Defendant’s MAR giving rise to the current case was filed in response to the Supreme Court’s decision in State v. Sides, 376 N.C. 449 (2020). Based upon the reasoning in that case, the superior court judge considering the MAR only found error with the trial court’s failure to conduct a competency hearing prior to the habitual felon and sentencing phases of the proceeding, not the initial trial. As a result, the MAR order vacated defendant’s habitual felon status and sentence, but denied the request for a new trial. The State did not cross-appeal the habitual felon and sentencing issues. 
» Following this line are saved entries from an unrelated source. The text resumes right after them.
Calculated properties

PET-MAD-S 1.6 (machine-learned potential) run on tetragonal Sn₂RhRuBa₂ [No. 115] finished: formation energy = -0.53 eV atom⁻¹
HSE06 hybrid DFT run on tetragonal Al₂TiInSb₄ [No. 82] finished: maximum local spin moment = 1.000 μ_B
DFT-LDA run on TlMgInCl6 [P312] finished: formation energy = -1.51 eV atom⁻¹
MACE-MPA-0 (machine-learned potential) run on tetragonal FeCoScGe₂ [No. 119] finished: softest optical mode frequency at q = 0 (negative if unstable) = 107.3 cm⁻¹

| compound | symmetry | case | functional | result | lab value |
|---|---|---|---|---|---|
| AgAlS2 | Pna21 | (010) surface, 7.9 Å film | HSE06 | computed minimum vertical band gap 3.294 eV | bulk AgAlS2 (chalcopyrite, I-42d): band gap 3.13 eV |
| Rb₄Cs₄TeSe₃ | I4mm, tetragonal | - | SevenNet-0 (machine-learned potential) | S-wave velocity of the polycrystalline material 1.194 km s⁻¹; Debye temperature (elastic) 108.1 K | - |
| Sn₂Ti₂TaSe₁₀ | P3m1, trigonal | - | HSE03 | density of states within about 0.4 eV of the Fermi energy 0.231 states/eV per atom | - |
| orthorhombic PtSi | Pnma, orthorhombic | Ag_Pt, substituted fraction x = 1/16 | MACE-MPA-0 (machine-learned potential) | substitutional energy 2.39 eV | - |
Nb5Hf (C2/m), -1% uniaxial strain along [100] by r2SCAN -> density of states N(E) averaged over approximately EF ± 0.2 eV 1.401 states/eV per atom
PdCu2 (C2/m), at 8 GPa by r2SCAN -> volume 12.2 Å³ per atom
PbCl2 (P21/m), under biaxial strain of +1.5% in the (100) plane, other dimensions fixed by vdW-DF2 -> minimum optical phonon frequency ω_min at the Γ point (imaginary modes negative) 37.75 cm-1
Al2S3 (Cc) by PBEsol -> highest Gamma-point phonon wavenumber of the calculated cell 496.2 cm-1
SbScO3 (R3m) by HSE06 -> ΔEf -2.45 eV/atom
Ga2Se3S2 (Cm) by MACE-MPA-0+D3(BJ) (machine-learned potential) -> ΔEf -0.40 eV/atom
CsRb2I3 (P-3m1) by HSE06 -> ΔEf -1.73 eV/atom
TiPtNiZn (I-4m2), [100] axis strained uniaxially by -2.25% by LAK -> Fermi-surface average of vF 2.018 10⁵ m/s
Ta2WMo3 (Amm2) by PET-MAD-S 1.6 (machine-learned potential) -> ΔEf -0.06 eV/atom
YZnIn5 (P4/mmm) by PBEsol (remark: without LO-TO splitting) -> highest phonon wavenumber at q = 0 (without LO–TO splitting) 169 cm-1
Ga2STe2 (Imm2), under an applied pressure of 2 GPa by PET-MAD-S 1.6 (machine-learned potential) -> volume 27.1 Å³ per atom
Ti3S2Se4 (P-3m1) by r2SCAN+rVV10 (remark: without LO-TO splitting) -> highest phonon wavenumber at q = 0 (without LO–TO splitting) 372 cm-1
TiS (P-6m2) by PBEsol -> density of states N(E) averaged over approximately EF ± 0.4 eV 0.316 states/eV per atom
B2 CoGa, [001] axis strained uniaxially by -1% by HSE06 -> density of states N(E) averaged over approximately EF ± 0.2 eV 0.282 states/eV per atom, Fermi-surface average of vF 4.126 10⁵ m/s, strain energy 0.914 meV atom⁻¹, uniaxial stress σ (positive in tension) -2.396 GPa
Au2Cu3 (R-3m) by HSE06 -> computed band gap Eg 0.00 eV
YNiCdSi2 (I-4m2), on the lattice of YNiZnSi2 by LDA -> density of states N(E) averaged over approximately EF ± 0.2 eV 0.229 states/eV per atom
AgAu2TeSe3Br (Cm) by HISS (remark: doubtful: it includes the strain energy of another functional's geometry) -> enthalpy of mixing ΔH_mix from the R3m end members Ag3TeSe3Br and Au3TeSe3Br -2.888 meV atom⁻¹
RuPt3 (P4/mmm) by HSE06 -> volume 14.6 Å³ per atom
Zr6PdIn (Pm-3) by r2SCAN -> room-temperature resistivity 80.9 uOhm cm
Ba2Sb2Se5 (P21/c) by r2SCAN -> average first-shell bond length around the Se site 2.679 Å
InGa2B2As5 (R3m), under an applied pressure of 6 GPa by r2SCAN (remark: without LO-TO splitting) -> highest phonon wavenumber at q = 0 (without LO–TO splitting) 656 cm-1
Ca2ZnNAs (P21/m) by DD-RSH-CAM -> computed min. direct gap 1.827 eV
HfNb3Ti2N6 (P3m1) by PBEsol -> room-temperature resistivity 61.6 uOhm cm
WFeIrRh (I-4m2) by PBEsol -> elastic stiffness constant C12 228.6 GPa, elastic stiffness constant C13 227.3 GPa, elastic stiffness constant C33 504.8 GPa, elastic stiffness constant C44 192.9 GPa, maximum spin magnetic moment on a single atom 2.296 μ_B, Poisson's ratio (Hill) 0.274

First-principles data

Al$_{0.67}$Sc$_{0.33}$N:B (8.33 cat%), layered hexagonal structure with the layers fixed flat, ε$_{xx}$ = ε$_{yy}$ = +3% referred to the wurtzite phase's (0001) plane, one SQS realization, Al$_{28}$Sc$_{16}$B$_{4}$N$_{48}$
functional: r²SCAN
remark: not checked against measurements
energy relative to the wz film: 125.0 meV per formula unit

Simulation summary

compound & space group & case & method & result \\
\hline
Al$_{6}$As$_{5}$Sb & P3m1, no. 156 & +3% (0001) biaxial strain, out-of-plane dimension fixed & GFN1-xTB (tight binding) & total energy per atom referenced to zero strain 17.56 meV per atom; average in-plane normal stress (+ tensile, − compressive) 3.860 GPa \\
Zn$_{3}$Mg$_{3}$Se$_{5}$Te & P3m1, no. 156 & - & r2SCAN & lowest Γ-point phonon frequency excluding acoustic modes (imaginary reported as negative) 27.19 1/cm \\
Cu$_{3}$Ir$_{4}$Si$_{2}$ & P-3m1, no. 164 & - & PBEsol & B$_{0}$ 267 GPa \\
Li$_{3}$SbSe$_{4}$ & I-42m, no. 121 & - & r2SCAN & mass density 3.756 g cm⁻³; mean NN distance 2.522 angstrom; cell parameter a 5.972 angstrom; lattice constant c 11.37 angstrom; Se-site bond length averaged over the 4 nearest neighbours 2.546 angstrom \\
Ca$_{3}$ZnO & Pm-3m, no. 221 & - & LDA & DOS near E$_{F}$ (about ±0.2 eV) 0.725 states/eV per atom \\
Lu2AsTe & R-3m & - & PET-MAD-S 1.6 (machine-learned potential) & formation energy from the elements -1.59 eV/atom \\
NaScTe$_{2}$ & P6$_{3}$/mmc, no. 194 & - & HSE06 & formation energy from the elements -1.38 eV/atom \\
SrAg2Al3 & P6/mmm & on the lattice of SrPd2Al3 & PBEsol+SOC & DOS near E$_{F}$ (about ±0.2 eV) 0.289 states/eV per atom \\
Ga$_{2}$GeTe & I-42d, no. 122 & - & r2SCAN & volume per atom 26.5 Å³ per atom \\
ordered ZnS$_{0.5}$Se$_{0.5}$ & R3m, no. 160 & - & BEEF-vdW & theoretical minimum direct band gap 1.356 eV \\
In$_{3}$PAsSb & C222$_{1}$, no. 20 & - & PET-OMAD-S (machine-learned potential) & formation energy from the elements -0.14 eV/atom \\
ordered ScSb$_{0.25}$As$_{0.75}$ & Pm-3m, no. 221 & - & PBEsol & transverse elastic wave velocity in the polycrystal 3.102 km/s; θ$_{D}$ from the mean sound velocity 371.3 K \\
r²SCAN+SOC run on Ti2Ta2NbRu5 in P4/mmm, #123 finished: atomic volume = 15.3 Å^3/atom
WC run on Ga4BNP4 in Cm, (010) surface, 7.2 Å film (remark: doubtful: it includes the strain energy of another functional's geometry) finished: surface energy σ = 0.77 J/m^2
SG4 run on Zr3W3Al2C4 in P-3m1, #164, vanadium at the zirconium position (6-fold site), sublattice concentration 1/12 finished: density of states within about 0.4 eV of the Fermi energy = 0.380 states/eV per atom
PET-OMat-S (machine-learned potential) run on V3Sn in P4/mmm, #123, neutral vanadium-on-tin antisite defect, in the vanadium-rich limit, using a cell of 32 atoms finished: E_form = 0.32 eV
DFT (PBEsol) run on CoPd5 in Cmmm, #65, (100) slab, 5.7 Å thick finished: E_vac − E_F = 5.07 eV
DSH run on melilite-type Sr2MnGe2OS6, chlorine at the oxygen position, sublattice concentration 1/4 (remark: not the ground state) finished: net magnetic moment of the simulation cell (spin only) = 19 Bohr magnetons, maximum atom-resolved spin moment = 4.547 Bohr magnetons
DFT (r2SCAN) run on TaCrAlC in P63mc, #186, (10-10) slab, 7.7 Å thick finished: E_vac − E_F = 4.31 eV
HISS run on Pt5Al in C2/m, #12, (100) slab, 17.2 Å thick finished: density of states within about 0.2 eV of the Fermi energy = 0.514 states/eV per atom
DFT (r2SCAN) run on CoAu2CuSn4 in P2/m, #10 finished: density of states within about 0.4 eV of the Fermi energy = 0.454 states/eV per atom
DFT (r2SCAN) run on MgMnCu2S4 in I-42m, #121, (100) slab, 13.3 Å thick finished: net magnetic moment μ = 0.47 μB per atom
SOGGA run on Co3PdNi2 in P3m1, #156, (11-20) slab, 3.8 Å thick (remark: doubtful: it includes the strain energy of another functional's geometry) finished: surface energy σ = 2.61 J/m^2
HISS run on RbSnCl3 in Amm2, (010) surface, 7.6 Å film (remark: doubtful: it includes the strain energy of another functional's geometry) finished: surface energy σ = -0.05 J/m^2
DFT (r2SCAN) run on BaCaSi in Pnma, #62, (010) slab, 5.0 Å thick finished: E_vac − E_F = 1.97 eV
MACE-MPA-0+D3(BJ) (machine-learned potential) run on InAl2N3 in Imm2, #44, neutral vacant nitrogen site (next to 2 Al), 54-atom cell, chemical potentials of the pure elements finished: E_form = 2.82 eV
DFT (PBEsol) run on YPt3P in Pm, #6, arsenic at the phosphorus position, sublattice concentration 1/6 finished: density of states within about 0.4 eV of the Fermi energy = 0.469 states/eV per atom
MS-PBEl run on ReFeP, (010) film, about 8 Å thick, with Ru for the outermost Fe finished: density of states within about 0.2 eV of the Fermi energy = 0.833 states/eV per atom
DFT (PBEsol) run on Mg2Co2Si in P4/mbm, #127 finished: E_form = -0.24 eV per atom
DFT (r2SCAN) run on LiLa2FeO6 in R-3, #148, indium at the lithium position, sublattice concentration 1/4 (remark: not the ground state; doubtful) finished: calculated largest gap near E_F = 0.660 eV
HISS run on B19 MoRh in Pmma, (001) surface, 9.6 Å film finished: E_vac − E_F = 4.79 eV
hybrid DFT (HSE06) run on K2PtSb2 in Cmcm finished: atomic volume = 33.6 Å^3/atom
DFT (PBEsol) run on ordered CdSe0.125Te0.875 in R3m, #160 finished: Voigt–Reuss–Hill shear modulus = 14.22 GPa, Young's modulus (Voigt–Reuss–Hill average) = 38.36 GPa, C11 = 65.15 GPa, C12 = 32.61 GPa
HSEsol run on LaCN2F, (110) film, about 13 Å thick (on the ordered crystal's own axes), with H for the outermost F finished: calculated minimum vertical band gap = 3.970 eV
hybrid DFT (HSE06) run on TlMnAsI6 in P312, #149 finished: calculated largest gap near E_F = 2.300 eV, calculated ε(lowest unoccupied) − ε(highest occupied) = 2.300 eV, maximum atom-resolved spin moment = 4.503 Bohr magnetons
r²SCAN+D4 run on RbAgO2 in Pmmm, N substituting for O, 1 in 16 finished: ΔE_sub = 3.61 eV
Computed values

ordered Zr$_{0.25}$Ti$_{0.75}$O$_{2}$ (P2), pressure: 10 GPa
functional: MACE-MPA-0 (machine-learned potential)
remark: without LO-TO splitting
ω$_{max}$(Γ): 812 cm^-1

C$_{2}$SiZr (P3m1), +2% biaxial strain parallel to (0001)
functional: DFT-HSE06
calculated E$_{g}$^dir: 1.534 eV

amorphous silicon aluminum yttrium oxynitride (Si0.51Al0.38Y0.11O0.859N0.597) | r2SCAN+rVV10 (remark: a learned potential made the glass) | density ρ: 3.249 g cm⁻³ | E-modulus: 155 GPa | avg. CN of cations: 4.40 | average bond length: 1.863 angstrom | E_form: -2.32 eV per atom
First-principles data

[HSEsol] Sr32HfV7N32 in P1: atomic volume = 18 Å³ per atom
[HSE06] Bi2SiO5 in Cmc21: formation enthalpy = -1.8 eV atom⁻¹
[r²SCAN] Bi2MgSnO6 in R3, neutral V_O, O-rich: formation energy = 3.9 eV
[r²SCAN] Sr6Nb7O21 in R-3: surface energy for the energetically favored orientation and termination = 0.73 J/m^2
[r2SCAN+rVV10] Ti3O in P-31c: equilibrium crystal shape (ECS) elongation = 1, ECS flatness = 1.061, fraction of the Wulff shape covered by the predominant {hkl} family = 44 %, mean surface energy of the equilibrium morphology = 2.35 J/m^2, E_form (5 nm NP) = -1.307 eV atom⁻¹, degree of sphericity of the equilibrium crystal habit = 0.93
[a search for surface states (r2SCAN+rVV10)] CdGaSbSe in R3m (remark: may differ on a face or cut of like energy): computed portion of the bandgap spanned by surface states = 0.00 eV, computed energy by which filled surface states extend into the bandgap = 0.00 eV, computed in-gap extent of unoccupied surface states below the bulk CBM = 0.00 eV
[r²SCAN] CaIn in I4/mmm: atomic volume = 28 Å³ per atom
[r²SCAN] Mn3C2 in R-3c: atomic volume = 10 Å³ per atom
[GGA-PBEsol] Ti3AlC2 in P63/mmc: magnetic moment = 0.0 μB/atom
[the study of doping limits (r2SCAN, against HSE06's band edges)] stannite CuZn2InSe4: n-type doping limit (E_CBM − EF) = 0.17 eV, EF − EV at the p-type doping limit = 0.29 eV, lesser of the p-type doping limit above EV and the n-type doping limit below EC = 0.17 eV
[HSE06] Cd5SeS4 in R3m: computed E_gap = 1.7 eV
[r²SCAN] Cu2Ga2Te3Se in C2: G-modulus = 29 GPa, Young's modulus E = 75 GPa
[r2SCAN+rVV10] In24CrAs7Te24 in Cm: formation enthalpy = -0.3 eV atom⁻¹
[r²SCAN] Zr12Nb4C15O in R3m, without spin polarization: density ρ = 6.89 g/cm³, atomization energy per atom = 7.66 eV atom⁻¹, electronic DOS g(EF) = 0.243 per eV per atom
[HSE06+D3] Bi2Se3 in R-3m: computed direct gap Eg^dir = 0.58 eV, bandgap calculated with spin–orbit coupling (SOC) = 0.24 eV, density ρ = 7.98 g/cm³, energy above the lowest-energy combination of other phases = -63 meV/atom [observed: band gap = 0.3 eV (quintuple-layer structure, ARPES), band gap = 0.22 eV (rhombohedral tetradymite, 10 K, luminescence), density = 7.4 g/cm³ (trigonal)]
[r2SCAN+rVV10] Zr2AuSb4 in P-4m2, without spin polarization: density ρ = 8.62 g/cm³, atomization energy per atom = 4.31 eV atom⁻¹, electronic DOS g(EF) = 0.354 per eV per atom
[r²SCAN] Fe13Co3 in P4/mmm, (100) surface: surface energy γ = 2.6 J/m^2
[the study of a molecule's splitting in DFT (r2SCAN, on a path from the gas that only a learned potential relaxed)] Ba4PdIn3 in Pmm2, (001) surface (remark: on the first side of (001)): dissociative adsorption barrier of gas-phase H2S (r2SCAN) = 0.00 eV
[r²SCAN] HT-TiPtGe in Pnma: density ρ = 11.22 g/cm³, energy above the lowest-energy combination of other phases = 131 meV/atom, atomization energy per atom = 5.59 eV atom⁻¹, electronic DOS g(EF) = 0.12 per eV per atom
[r²SCAN] Ru2O5 in C2/c: formation enthalpy = -1.0 eV atom⁻¹
[r²SCAN] (110) TiSnO4 surface in I41md: surface energy γ = 1.1 J/m^2
[r²SCAN] Y15TiO16(O2)8 in Cm: compression modulus = 155 GPa
[r2SCAN+rVV10] Rh5Te8 in P-3m1: computed E_gap = 0.0 eV
[G0W0 with spin-orbit coupling] YGa7Se20 in Cm: computed E_gap = 1.7 eV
Computed values

[r2SCAN] Sm2SCl4 (space group C2/c): optical dielectric constant = 4.24, ε0 − ε∞ = 7.60, optical refractive index = 2.06, birefringence magnitude = 0.075, optical reflectivity at photon energies below Eg = 0.120, electronic polarisability = 21.2 Å³ per formula unit
[HSE06] Au2 Ba1 S4 Sn1 (space group #20): optical dielectric constant = 6.36, optical refractive index = 2.52, birefringence magnitude = 0.357, optical reflectivity at photon energies below Eg = 0.187, electronic polarisability = 30.9 Å³ per formula unit
[HSE06] KSi2BO6 (space group P212121): optical dielectric constant = 2.41, optical refractive index = 1.55, birefringence magnitude = 0.001, optical reflectivity at photon energies below Eg = 0.047, electronic polarisability = 9.33 Å³ per formula unit; vs measured: refractive index 1.564 (at 589 nm, greatest principal value, immersion)
[r²SCAN and r²SCAN+rVV10] Tl2PbZrS4 (space group C2/c): optical dielectric constant = 9.38, ε0 − ε∞ = 25.5, optical refractive index = 3.06, birefringence magnitude = 0.090, optical reflectivity at photon energies below Eg = 0.258, electronic polarisability = 35.7 Å³ per formula unit
[r²SCAN+U and HSE06] K2 O8 V3 (space group #100): optical dielectric constant = 3.15, ε0 − ε∞ = 5.61, optical refractive index = 1.77, birefringence magnitude = 0.215, optical reflectivity at photon energies below Eg = 0.078, electronic polarisability = 20.7 Å³ per formula unit
[r2SCAN] Na3SiO3(OH)·H2O (space group #14): optical dielectric constant = 2.33, ε0 − ε∞ = 3.38, optical refractive index = 1.53, birefringence magnitude = 0.036, optical reflectivity at photon energies below Eg = 0.043, electronic polarisability = 9.11 Å³ per formula unit
[HSE06] CrSbF4 (space group Pmn21): optical dielectric constant = 4.07, optical refractive index = 2.02, birefringence magnitude = 0.511, optical reflectivity at photon energies below Eg = 0.114, electronic polarisability = 12.3 Å³ per formula unit
[r²SCAN+U and HSE06] Ba2MnO4 (space group I4/mmm): optical dielectric constant = 5.44, optical refractive index = 2.33, birefringence magnitude = 0.193, optical reflectivity at photon energies below Eg = 0.160, electronic polarisability = 14.6 Å³ per formula unit, wavenumber of the highest-lying longitudinal polar phonon = 615 cm⁻¹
Hg7SeSTe5 in #8, +1.5% biaxial strain in the (001) plane, other dimensions held | PET-OMAD-S (machine-learned potential) | E(ε) − E(0) 4.275 meV/atom | half-trace of the in-plane stress tensor (compression negative) 1.359 GPa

Calculated properties

According to r2SCAN+rVV10, ZrTe (10-11)/AlN (10-10) has a d_min (film–substrate) of 2.21 Å and an interface dipole potential of 0.227 eV.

[PBEsol] Rh₅PtCe₂B₂ (space group I4/mmm): cell volume per atom = 14.9 A^3/atom
[LDA] LaSi (space group Cmcm): cell volume per atom = 24.2 A^3/atom; vs expt.: LaSi (Pnma): volume 25.16 Å³/atom (diffraction)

N at the Σ13 (320)[001] symmetric tilt grain boundary in fcc Cu, substituting on the most compressed Cu site, one solute atom per 0.69 nm²
functional: r²SCAN
remark: this method missed its lab check
solute segregation energy, referenced to an interstitial site in bulk Cu (negative values favour segregation): -0.32 eV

DFT results

Crystal; Space group; System; Functional; Remark; Result
As2F12Pd; P-1; -; r2SCAN+rVV10; -; "number of electrons in occupied 2p states per F atom 5.5; F 2p-band center vs. VBM (occupied states) -3.07 eV"
CrMnRu4; Amm2; -; r2SCAN; -; "G 126 GPa; Young's modulus 319 GPa; Poisson ratio (ν) 0.27; volumetric mass density 10.6 g/cm^3; bulk modulus 229 GPa; elastic anisotropy (universal index) 0.11"
C4Hf8N; R-3m; -; r2SCAN; -; "absorptive part of the interband relative permittivity at 0.5 eV 62; absorptive part of the interband relative permittivity at 0.75 eV 49; absorptive part of the interband relative permittivity at 1 eV 29; absorptive part of the interband relative permittivity at 1.25 eV 19; absorptive part of the interband relative permittivity at 1.5 eV 16; absorptive part of the interband relative permittivity at 2 eV 15"
Bi4Mn3O12Sc; C2; -; r2SCAN+U; -; μ_0M 0.55 T
Pd5Pt4; I4/mmm; -; r2SCAN; -; theoretical band gap with SOC 0.00 eV
AsGaSeSi; P3m1; -; r2SCAN+rVV10; -; "shortest Ga–Si distance 2.38 angstrom; shortest Si–As distance 2.40 angstrom; shortest Ga–Se distance 2.44 angstrom"
MgCu4Zn8; I4/m; -; r2SCAN; -; N(E_F) 0.23 per eV per atom
Bi3MgNb2Rh3; Cc; -; r2SCAN; -; ΔE_f -0.40 eV/atom
MgTiPd2Bi2; I-42d; -; r2SCAN; -; "electron effective mass for density of states calculations 0.44 m_e; conduction-band effective DOS at 300 K 7.3e+18 per cm³; energy difference between the first and second conduction bands 0.20 eV; valence-band hole effective mass 0.65 m_e; DOS effective mass m*_DOS (holes) 0.81 m_e; N_v at 300 K 1.8e+19 per cm³"
Ba2AuZn7; P-4m2; -; r2SCAN; -; "Drude plasma energy ħΩ_p 4.36 eV; Fermi velocity v_F (rms) 5.13 ×10⁵ m/s; figure of merit ρ_0λ 14.9 ×10⁻¹⁶ Ω m²; smallest intraband plasma frequency 3.69 eV; ω_p,max 4.66 eV; resistivity–mean free path product along the best axis 12.7 ×10⁻¹⁶ Ω m²"
PtRu3Ti4; Pmmm; ruthenium-99 Mössbauer spectra; r2SCAN; -; mean IS (vs. metallic Ru) -0.01 mm/s
Cs2O7P2Rb2; C2/m; -; r2SCAN; -; "average Bader volume per Cs atom 33.2 Å³; average Bader volume per Rb atom 25.4 Å³; average Bader volume per P atom 3.0 Å³; average Bader volume per O atom 17.6 Å³"
Pd3Cu; P63/mmc; -; r2SCAN; -; bulk modulus 174 GPa
Cs2Hg2SnCl4; I4/mmm; -; r2SCAN+rVV10; -; N(E_F) 0.054 per eV per atom
C12H10CoN6O6; P21/c; -; r2SCAN+rVV10; -; site-projected magnetic moment of Co 2.58 Bohr magnetons
H4Na3Pd; Pmn21; -; r2SCAN; -; "optical absorption per unit volume of a small spherical particle in water between 400 and 700 nm 22 μm²/μm³; optical absorption per unit volume of a small spherical particle in water between 700 and 1350 nm 10 μm²/μm³"
GeS3Se4Y8; R-3m; -; r2SCAN; -; "reflectance at a wavelength of 450 nm 21 %; reflectance at a wavelength of 550 nm 24 %; reflectance at a wavelength of 633 nm 40 %; reflectance at a wavelength of 650 nm 47 %"
Br6LiPuRb2; P21/c; -; r2SCAN+U; -; "theoretical E_g (direct) 2.01 eV; theoretical band gap with SOC 1.87 eV"
CsCl-type BeRh; -; -; r2SCAN; -; "absorptive part of the interband relative permittivity at 0.5 eV 19; absorptive part of the interband relative permittivity at 0.75 eV 21; absorptive part of the interband relative permittivity at 1 eV 12; absorptive part of the interband relative permittivity at 1.25 eV 7.4; absorptive part of the interband relative permittivity at 1.5 eV 5.3; absorptive part of the interband relative permittivity at 2 eV 5.4"
Sn5Y2; Pmmn; -; r2SCAN; metallic, and in good metals electrons carry most of the heat; "Wiedemann–Franz estimate of κ_e at T = 300 K 29 W/m-K; Pugh's ductility index (B/G) 1.61; longitudinal wave speed c_L 4.07 km/s; transverse sound velocity 2.37 km/s; average acoustic velocity 2.63 km/s; Debye temperature (Θ_D) 262 K; minimum lattice contribution to the thermal conductivity 0.55 W/m-K"
GaPSc4Se2; P2/m; -; r2SCAN; -; ΔE_f -1.51 eV/atom
Rb2Sc2Te6Zr; C2/m; -; r2SCAN+SOC; -; "spin splitting ΔE_VB 0.00 meV; valence-band spin-splitting coefficient α 0.00 eV Å; energy separation of the spin-split conduction bands 0.00 meV; linear spin-splitting coefficient of the conduction band 0.00 eV Å"
AuRu4Zr5; P4/mmm; -; r2SCAN; -; "real relative permittivity (n² − k²) at 633 nm 1.9; imaginary part of the dielectric function at 633 nm 20"
Cs2TiIBr5; I4mm; -; r2SCAN+rVV10; -; "hole effective mass m_h* in the (001) plane 1.6 m_e; effective hole mass along the crystallographic c axis 0.75 m_e"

Taking up the MAR order, the Court of Appeals waded into the caselaw surrounding a defendant’s competency and the right to be voluntarily absent from trial. The court examined the facts in Sides, where the defendant took sixty Xanax tablets on the third day of trial; a doctor subsequently recommended she be involuntarily committed, and a magistrate agreed. The Sides decision held “that while a defendant may voluntarily waive the constitutional right to be present at trial, the defendant may only waive the right when she is competent.” Slip Op. at 12. In Sides, the trial court skipped the important determination of the defendant’s competency before assuming that she voluntarily took an act to absent herself from trial, and should have conducted a competency hearing once it was presented with “substantial evidence” of the defendant’s incompetence. Id. at 12-13, quoting Sides. However, in State v. Flow, ___ N.C. ___ (Apr. 28, 2023), the Supreme Court drew a distinction between a defendant who jumped off a jailhouse balcony and the defendant in Sides. In Flow, the defendant’s capacity had not been called into question before his jump, and the evidence considered by the trial court did not indicate that the defendant was incompetent. As a result, the Flow trial court found, “implicitly at least,” that the defendant was competent when he acted voluntarily to waive his right to be present at trial, a decision the Supreme Court upheld. Slip Op. at 15, quoting Flow

Looking to the current case, the court concluded that “[n]o substantial evidence tended to alert the court or counsel nor cast doubt on Defendant’s competency prior to his voluntary actions,” and “[u]nlike in Sides, the trial court was not presented with any evidence of a history of Defendant’s mental illness.” Id. at 15-16. The court concluded that Sides was inapplicable and defendant’s request for a new trial was properly denied. The court then determined, without deciding whether an error occurred, that any violation was not a structural error, and was harmless error beyond a reasonable doubt. Affirming the MAR order, the court remanded for habitual felon proceedings and resentencing.